Representatives from the Hawke’s Bay, Horizons and Greater Wellington Regional Councils and the Department of Conservation met recently to consider opportunities for strategic alliances to improve natural resource and natural hazard management in the lower North Island.
The group agreed to identify initiatives where they could work together on gaps and opportunities that would benefit from a combined approach. The initial areas being looked into include science and technical information and capability sharing, biodiversity and biosecurity, regional park management and community engagement.
“The aim is to make it easier for all involved in natural resource management to act collectively in the best interests of the region and New Zealand as a whole, “says HBRC Chief Executive, Andrew Newman.
“The group believes effective strategic alliances will deliver better results and more value to the community with increased social, environmental, cultural and economic benefits across the region.”
Those attending the meeting say they recognise that investment in caring for the natural environment underpins the overall state and wellbeing of the economy. But they are also aware natural resource management is complex and expensive, and solutions don’t always fit within administrative boundaries.
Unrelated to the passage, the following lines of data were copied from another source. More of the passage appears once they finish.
Machine-learning estimates (not first-principles results)

crystal	space group	method	birefringence Δn
Ag4Ni(P2O7)F2	P-1	ML-HSE	0.035
VYSeS<sub>6</sub>	P-31c	ML-HSE	0.708
RaP<sub>2</sub>N<sub>4</sub>	Cc	ML-HSE	0.066
NaTmSe<sub>2</sub>O<sub>8</sub>	P-1	ML-HSE	0.050
Ga<sub>2</sub>Ge<sub>2</sub>Sb<sub>4</sub>Se<sub>4</sub>O<sub>9</sub>	Pbam	ML-r²SCAN and r²SCAN+rVV10	0.177
SnNdRbO<sub>3</sub>	C2/m	ML-HSE	0.209
Pd<sub>3</sub>Mg<sub>2</sub>O<sub>8</sub>	C2/m	ML-HSE	0.639
Ge4SiS6	Cc	ML-r²SCAN and r²SCAN+rVV10	0.264
Bi<sub>2</sub>Ca<sub>4</sub>O<sub>9</sub>	P2<sub>1</sub>/c	ML-HSE	0.036
Sr2InO3F	P4/nmm	ML-r²SCAN0, of the electrons alone, at long wavelengths	0.034
Ba<sub>2</sub>OTe	P4/nmm	ML-r²SCAN and r²SCAN+rVV10	0.077
Al<sub>5</sub>LiS<sub>8</sub>	F-43m	ML-r²SCAN	0.000
Zr<sub>4</sub>Hf<sub>2</sub>Ba<sub>9</sub>Se<sub>7</sub>S<sub>14</sub>	P-1	ML-HSE	0.077
RuCdSrO<sub>5</sub>	C2/c	ML-r²SCAN+U and HSE06	0.255
Sb<sub>4</sub>Si<sub>3</sub>O<sub>12</sub>	I-43d	ML-r²SCAN	0.005
ThAlSe<sub>3</sub>	Pnma	ML-HSE	0.154
NaZr2(AsO4)3	R-3c	ML-HSE	0.029
ordered GeSe<sub>1.5</sub>S<sub>0.5</sub>	Cm	ML-HSE	0.505
AgVF<sub>6</sub>	P-1	ML-r²SCAN+U and HSE06	0.109
K<sub>6</sub>SeS<sub>2</sub>	Immm	ML-HSE	0.003
MgCN	Pmmn	ML-r²SCAN	0.710
Ca3SO6	R-3	ML-r²SCAN, of the electrons alone, at long wavelengths	0.013
Zn<sub>2</sub>Mg<sub>2</sub>GeSe<sub>3</sub>S	C2	ML-HSE	0.108
CsMgF3	Pm-3m	ML-HSE	0.000
Mn<sub>3</sub>Rb<sub>6</sub>C<sub>4</sub>N<sub>2</sub>O<sub>12</sub>F<sub>6</sub>	P-1	ML-HSE	0.125
KSrF<sub>5</sub>	C2/c	ML-HSE	0.504
BaMn<sub>2</sub>P<sub>2</sub>O<sub>8</sub>	P-31m	ML-HSE	0.010
Rb2MnSe2	Immm	ML-HSE	0.169
ScP<sub>3</sub>O<sub>9</sub>	Cc	ML-r²SCAN	0.019
Al<sub>5</sub>Gd<sub>3</sub>O<sub>12</sub>	P2<sub>1</sub>/c	ML-HSE06+D3, of the electrons alone, at long wavelengths	0.024
Nb<sub>2</sub>CaN<sub>4</sub>	Cc	ML-HSE	0.335
Sn<sub>3</sub>Cd<sub>3</sub>Ge<sub>4</sub>S<sub>16</sub>	C2/c	ML-HSE	0.078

Therefore they believe they need to look more closely at ways they can solve problems together that can’t be solved separately.
The discussions come after comments to the Chief Executives’ Forum from DoC Director General Al Morrison highlighting the opportunities and benefits for natural resource and natural hazard management from a more collaborative approach between Regional Councils and DoC.
He sees the initiative as an exciting step towards greater cooperation between regional councils and DoC, leading to better conservation and environmental outcomes.
“Together we can work more effectively and efficiently and achieve better results and we need to explore every potential avenue to do so,” says Al Morrison.
“This partnership plan signals recognition that all our land and water, whoever is the steward of them, need to be managed in a way that acknowledges that our prosperity depends on our ability to live in harmony with nature. Nature does not respect boundaries, and that means we have to manage our precious and scarce natural resources together for the best outcomes,” Mr Morrison concluded.